Here is a diagram illustrating a test running in an isolated environment:
Acceptance Testing Walkthrough
When all of our tests have passed in our “isolated” environment, and we want to make sure our configurations work in a non-mock, physically “production-like” environment (or during our periodic acceptance test runs that must also run in a production mirroring environment), we use an “acceptance testing” mode.
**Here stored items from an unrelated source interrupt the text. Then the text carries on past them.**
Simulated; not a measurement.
{"formula": "Y2AuSi2", "space_group": "C2/m", "property": "relaxed structure and formation energy", "method": {"name": "r²SCAN", "program": "our DFT code", "known_error": "On alloys and other crystals with few anions or none in our tests, it missed measured formation enthalpies by 0.05 eV per atom and volumes by 1.5% on average. Its competing phases and elements may have used any of our builds. Put on one zero, their energies agreed within 0.13 meV per atom in nine of ten, but about one magnetic run in fifty ended in another state."}, "notes": ["A learned potential took the relaxation's first steps, and DFT finished it. No distortion of lower symmetry was looked for, except any that an order of spins or orbitals brings, so the crystal may be unstable against one.", "The values with spin–orbit coupling rest on a further run, with no atom moved and the spins started along c. All the others leave it out. In our tests on six compounds, our DFT code and VASP differed by 0.01 eV per atom on average in the coupling's effect on the formation energy.", "The hull is built from a list of measured and predicted phases of these elements, in the same method. Most of those were relaxed by a learned potential and then loosely by DFT, which in a few left the potential's cell as it was.", "In our tests the cohesive energies of 22 transition metals missed by 0.4 eV per atom on average, and a compound carries its elements' errors in proportion.", "The states at the Fermi level are averaged over about 0.1 eV.", "A label such as Y1 counts that element's sites, in the structure's order.", "The formation energy is relative to hcp Y (ferromagnetic in r²SCAN, unlike the real metal; the moments lower that metal by about 40 meV per Y atom), fcc Au and diamond Si.", "Our list of phases has no other structure of this formula, so none was compared."], "caution": "Some of these results are doubtful; see the notes after them.", "structure": {"cell": {"a": 10.559, "b": 4.289, "c": 10.291, "beta": 118.29}, "sites": [["Y", "4i", 0.0071, 0, 0.3228], ["Y", "4i", 0.1886, 0, 0.1012], ["Au", "4i", 0.2734, 0, 0.6539], ["Si", "4i", 0.3692, 0, 0.4375], ["Si", "4i", 0.4792, 0, 0.1094]], "relaxed_in": "r²SCAN", "before_relaxation": {"source": "a calculated one from the Alexandria database", "space_group": "C2/m", "cell": {"a": 10.606, "b": 4.31, "c": 10.219, "beta": 117.92}, "sites": [["Y", "4i", 0.0026, 0, 0.3204], ["Y", "4i", 0.1868, 0, 0.1009], ["Au", "4i", 0.2765, 0, 0.6508], ["Si", "4i", 0.3698, 0, 0.4361], ["Si", "4i", 0.4739, 0, 0.107]]}}, "values": {"formation_energy_eV_per_atom": -0.869, "energy_above_hull_meV_per_atom": 42, "cohesive_energy_eV_per_atom": 5.07, "band_gap_eV": 0.0, "states_at_fermi_level_per_eV_per_atom": 0.55, "unenhanced_sommerfeld_coefficient_mJ_per_K2_per_mol_of_atoms": 1.3, "density_g_per_cm3": 6.97, "volume_Å3_per_atom": 20.52, "magnetic_order": "ferromagnetic", "kind_of_order_is_decided_in_this_method": false, "net_moment_μB_per_formula_unit": 0.59, "formation_energy_with_spin_orbit_eV_per_atom": -0.885, "band_gap_with_spin_orbit_eV": 0.0, "states_at_fermi_level_with_spin_orbit_per_eV_per_atom": 0.55, "dimensions_of_bonding": 3, "is_polar": false, "nearest_neighbours_Å": {"Si–Si": 2.43, "Au–Si": 2.53, "Y–Si": 2.97}, "neighbours": {"Y1": "7 Si at 2.98 to 3.43 Å, 4 Au (3 at 3.08 and 1 at 3.23 Å) and 4 Y (1 at 3.61 and 3 at 3.72 Å)", "Y2": "6 Si at 2.97 to 3.11 Å, 2 Au at 3.19 Å and 6 Y at 3.51 to 3.72 Å", "Au": "4 Si (2 at 2.53, 1 at 2.59 and 1 at 2.85 Å) and 6 Y (3 at 3.08, 2 at 3.19 and 1 at 3.23 Å)", "Si1": "1 Si at 2.43 Å, 3 Au (2 at 2.53 and 1 at 2.85 Å) and 6 Y (3 at 3.06, 2 at 3.12 and 1 at 3.43 Å)", "Si2": "1 Si at 2.49 Å, 1 Au at 2.59 Å (Si–Si–Au 109°) and 7 Y at 2.97 to 3.11 Å"}, "shortest_distances_of_other_pairs_Å": {"Au–Au": 3.66}, "lowest_mixture_of_other_formulas": [{"formula": "YAuSi", "space_group": "P6_3mc", "share_of_atoms": 0.6, "formation_energy_eV_per_atom": -0.918, "structure_is_from": "the Materials Project"}, {"formula": "YSi", "space_group": "Cmcm", "share_of_atoms": 0.4, "formation_energy_eV_per_atom": -0.9, "structure_is_from": "the Materials Project"}], "energy_above_that_mixture_meV_per_atom": 42}, "notes_on_the_results": {"notes": ["The relaxed crystal is itself among the listed phases, one from Alexandria.", "The magnetic order is undecided, since a rougher run with opposed spins, which are slight within the atomic spheres, ended near or below parallel spins and wasn't followed up. DFT often gives a metal weak moments that the real one lacks, so this one's may not be real."]}, "run_times": {"relaxation_and_ground_state": ["The learned potential PET-MAD, first guess at the structure, which DFT may not use (10 atoms): 11 s on 4 vCPUs (Intel Xeon).", "Our DFT code, r²SCAN single point, 2 runs (10 atoms): 11 s (192 k-points, light settings) and 14 s (60 k-points, spin-polarised) on 4 vCPUs (AMD EPYC).", "Our DFT code, r²SCAN single point, 17 runs: from 7 s (10 atoms, 480 k-points) to 1.7 min (40 atoms, 48 k-points, spin-polarised, light settings) on 16 vCPUs (AMD EPYC), summing to 8.5 min.", "Our DFT code, r²SCAN relaxation, 2 runs (10 atoms, 240 k-points): 15 s (6 steps) and 32 s (spin-polarised, 5 steps) on 16 vCPUs (AMD EPYC).", "Our DFT code, r²SCAN single point with band energies (10 atoms, 480 k-points, bands at 282 k-points, spin-polarised): 38 s on 16 vCPUs (AMD EPYC).", "Our DFT code, r²SCAN single point with density of states (10 atoms, 120 k-points, 960-point k-mesh for the density of states, spin-polarised): 20 s on 16 vCPUs (AMD EPYC).", "Our DFT code, r²SCAN+SOC single point with density of states (10 atoms, 120 k-points, 960-point k-mesh for the density of states): 69 s on 16 vCPUs (AMD EPYC).", "Together these used 3.1 vCPU-hours."]}}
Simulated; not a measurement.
{"formula": "Mg14VZn", "space_group": "Amm2", "property": "orbital make-up of the electronic states", "method": {"name": "r²SCAN, with Löwdin's projections of the states", "program": "our DFT code", "known_error": "In our tests on 61 crystals, our DFT code and VASP agreed within 0.05 eV on a centre and 1 point on a share nine times in ten, but another choice of orbitals often changes a share by 10 to 60% of itself, and typically moves a centre by 0.1 eV, or by 0.3 for an early metal's d and 0.7 for a metal's p."}, "notes": ["Our DFT code projects the states on free atoms' orbitals, made orthogonal by Löwdin's method, and our own script averages over energy, so counts and shares are approximate.", "A shell's centre is the mean energy of the middle 80% of its filled states, over all its element's atoms, and its marks are the means around their 10% and 90% points. Its count includes its share of the bonds, so a formally empty shell has one too.", "In our tests against measurement (in arXiv:1505.05245 and arXiv:2007.11150), r²SCAN put the d states of Zn and Cd 1.6 to 3.2 eV too high.", "Energies are from the Fermi level, and states are counted down to −17 eV. A shell may have gaps between its marks, so its centre is a mean and needn't be a level. Weight in a distant band can pull a mark far out, and the centre too.", "Densities of states are of both spins, and are converged to about 5%, except beside narrow peaks and in dips. Those at the Fermi level are averaged over about 0.1 eV, so beside a steep edge they take in its tail.", "The remaining notes are on the crystal's structure and ground state.", "r²SCAN can give a metal moments that are too large, or that the real one lacks, and can choose the wrong order."], "caution": "Some of these results are doubtful; see the notes after them.", "structure": {"cell": {"a": 10.03, "b": 6.282, "c": 10.824}, "sites": [["Mg", "2a", 0, 0, 0.0008], ["Mg", "2a", 0, 0, 0.5], ["Mg", "4c", 0.2547, 0, 0.1674], ["Mg", "4c", 0.2519, 0, 0.6662], ["Mg", "4d", 0, 0.2495, 0.2524], ["Mg", "4e", 0.5, 0.2469, 0.747], ["Mg", "8f", 0.263, 0.25, 0.4216], ["V", "2b", 0.5, 0, 0.5009], ["Zn", "2b", 0.5, 0, -0.0003]], "relaxed_in": "r²SCAN", "starting_structure": "a calculated one from the Alexandria database"}, "values": {"filled_shells": {"V 3d": {"electrons_per_atom": 4.2, "centre_eV": -1.08, "lower_mark_eV": -2.3, "upper_mark_eV": -0.4}, "Zn 3d": {"electrons_per_atom": 10.0, "centre_eV": -7.31, "lower_mark_eV": -7.4, "upper_mark_eV": -7.2}}, "states_at_the_fermi_level_per_eV_per_atom": 0.33, "mean_states_per_eV_per_atom_in_ranges_from_the_fermi_level": {"−1.5 to 0 eV": 0.49, "−0.3 to 0 eV": 0.36, "0 to 0.3 eV": 0.35, "0 to 1.5 eV": 0.43}, "shares_at_the_fermi_level_percent": {"V 3d": 14, "the rest": 86}, "states_at_the_fermi_level_per_eV_per_atom_of_its_element": {"V 3d": 0.73, "Zn 3d": 0.004}}, "ground_state": {"method": "r²SCAN", "program": "our DFT code", "energy_above_hull_meV_per_atom": 57, "magnetic_order": "antiferromagnetic"}, "notes_on_the_results": {"notes": ["Within 1.5 eV of the Fermi level the density of states, per eV and atom and averaged over about 0.1 eV, is highest (0.57) at −1.25 eV. Within 1.5 eV of the Fermi level it is lowest (0.33) at the Fermi level.", "The rest of the states lies in shells that aren't named, such as most elements' outer s, or in no orbital, as between the atoms. At the Fermi level it is so large that the named shells are a poor description. Most metals' empty p shells aren't projected on, so their neighbours' counts and shares take in part of that weight.", "The remaining notes are on the crystal's structure and ground state.", "A non-collinear magnetic order, of which none was calculated, is likely to be lower.", "In its magnetic order, a distortion shifts atoms by up to 0.01 Å, which is averaged out in the structure that is given."]}, "run_times": {"this_property": ["Our DFT code, r²SCAN single point with density of states (32 atoms, 6×6×6 k-mesh, 11×11×11 k-mesh for the density of states, spin-polarised): 22 min on 16 vCPUs (Intel Xeon)."]}}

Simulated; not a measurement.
{"formula": "NaCeIn2Br6", "space_group": "R3", "property": "refractive index and optical absorption", "method": {"name": "r²SCAN+U by independent particles, moved to HSE06's gap, without excitons, local fields, phonons or spin–orbit coupling", "program": "dft", "known_error": "We have no test on magnets, and in our tests on 54 other crystals with direct gaps over 1.2 eV, it missed the refractive index measured below the gap by 3% on average."}, "notes": ["In a magnet one shift for all transitions is crude, and those within an ion's own shell, which colour many such crystals, are missing. r²SCAN+U misplaces the f levels of Ce, so the transitions from or to them are unreliable.", "Spin–orbit coupling, which is left out, splits a partly filled f shell, and may change the gap and this spectrum markedly.", "The onsets share the error of HSE06's gap. We have no test on such magnets, and in our tests on 44 magnetic insulators of 3d metals HSE06 missed the measured gap by 0.7 eV on average.", "Coordinates of k are in the reciprocal axes of the conventional cell.", "The remaining notes are on the crystal's structure and ground state.", "In our tests on UO₂, CeO₂ and CeF₃, the gap in r²SCAN+U was about 1 to 3 eV too narrow (against the measured gaps in Chen and Kaltsoyannis, J. Phys. Chem. C 126, 11426, 2022; Lukens et al., Chemical Science, 2023; and Itoh et al., Journal of Luminescence, 2009).", "r²SCAN+U can choose the wrong magnetic order, or give one to a crystal that really has none."], "caution": "The crystal's structure or ground state is in some doubt; see the notes after the results.", "values": {"refractive_index_at_long_wavelengths": 1.82, "electronic_permittivity": 3.3, "refractive_index_at_589_nm": 1.86, "refractive_index_at_589_nm_by_polarisation": {"across c": 1.86, "along c": 1.84}, "birefringence_at_long_wavelengths": 0.016, "birefringence_at_589_nm": 0.018, "abbe_number": 30, "onset_of_direct_absorption_at_1_per_μm_eV": 4.75, "onset_above_band_gap_eV": 0.6, "onset_of_direct_absorption_at_10_per_μm_eV": 5.94, "direct_absorption_at_589_nm_per_μm": 0, "efficiency_of_an_ideal_solar_cell_0.5_μm_thick_by_direct_absorption_percent": 0.0}, "structure": {"cell": {"a": 8.008, "c": 19.684}, "sites": [["Na", "3a", 0, 0, 0], ["Ce", "3a", 0, 0, 0.4957], ["In", "3a", 0, 0, 0.282], ["In", "3a", 0, 0, 0.7862], ["Br", "9b", 0.0844, 0.3457, 0.5708], ["Br", "9b", 0.0819, 0.7244, 0.0688]], "relaxed_in": "r²SCAN+U (U = 1 eV on Ce)", "starting_structure": "a calculated one from the Alexandria database"}, "ground_state": {"method": "r²SCAN+U", "program": "dft", "energy_above_hull_meV_per_atom": 35, "magnetic_order": "ferromagnetic", "kind_of_order_is_decided_in_this_method": false}, "notes_on_the_results": {"notes": ["Every transition is moved up by 2.06 eV, which makes the least direct gap 4.19 eV, as in HSE06. The band gap in HSE06 is 4.14 eV, and without a phonon or the flip of a spin nothing is absorbed between the two.", "The transition across r²SCAN+U's least direct gap, at the zone-boundary point k = (0.5, 0, 0.5), is forbidden or nearly so: its Kane energy 2|p|²/m is under 0.01 eV. The first transition at that point whose mean Kane energy is 1 eV or more lies 1.90 eV higher.", "Direct absorption that is under 1 per μm, but can still matter in a thick piece, begins at the least direct gap of 4.19 eV.", "The polarisations' onsets lie close together: their spread, from where one reaches 1 per μm to where all do, is 0.07 eV.", "Up to 11 eV, the mean ε₂, smoothed by 0.1 eV, has peaks of 4.2 at 6.7 eV, 8.3 at 7.5 eV and 4.3 at 9.7 eV.", "The remaining notes are on the crystal's structure and ground state.", "The magnetic order is undecided, since the lowest states are too close to rank with confidence. The spins lie 8.0 Å or more apart and hardly couple, so they would be paramagnetic at all but the lowest temperatures."]}, "run_times": {"this_property": ["HSE06 single point with band energies (10 atoms, 3×3×3 k-mesh, bands at 4 k-points, spin-polarised): 4.8 min on 16 vCPUs (Intel Xeon).", "r²SCAN+U single point with independent-particle optics, 2 runs (10 atoms, 128 k-points, spin-polarised): 84 s (1 k-point for the optics, 34 empty bands) and 5.5 min (74 empty bands, k·p interpolation between the k-points) on 16 vCPUs (Intel Xeon).", "Together these used 3.1 vCPU-hours."]}}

In this mode, we replace our mock server with a real production Haproxy load balancer instance talking to real production backends (or a subset of backends representing a real production application).
Here is what happens during an acceptance test for the same hypothetical service foo.swiftype.com (registered in DNS as 22.214.171.124):
- We automatically assign 126.96.36.199 as an alias on a loopback interface.
- We start a dedicated production Haproxy instance, with a configuration pointing to production backend applications, and bind this dedicated haproxy instance to localhost. (This exactly mirrors what we do in production, where haproxy is always a dedicated localhost service).
- Our test performs DNS resolution for foo.swiftype.com, receives 10.1.0.x as the IP of the service, connects to a local Nginx instance listening on 10.1.0.x (bound to a loopback interface), and performs a test call.
- Nginx, receiving a test request, performs whatever operations are defined and forwards it to a local Haproxy backend, which in turn sends the request to a production application instance. When a call is complete, the result is returned by Nginx to the test runner.
- The test runner performs all defined checks on the response and defines whether the call and response are identified as passing or failing the test.
Here is a diagram illustrating a test call made in an acceptance testing environment:
Using our edge web server testing framework for the past few years, we have been able to perform hundreds of high-risk changes in our production edge infrastructure without any significant incidents being caused by the deploying of an untested configuration update. Our testing framework provides us the assurances we need, such that we can make very dramatic changes to our web application edge routing (services that affect every production request) and that we can be confident in our ability to introduce these changes safely.
We highly recommend that every engineering team tasked with building or operating complex edge server configurations adopt some level of testing that allows the team to iterate faster without fear of compromising these critical components.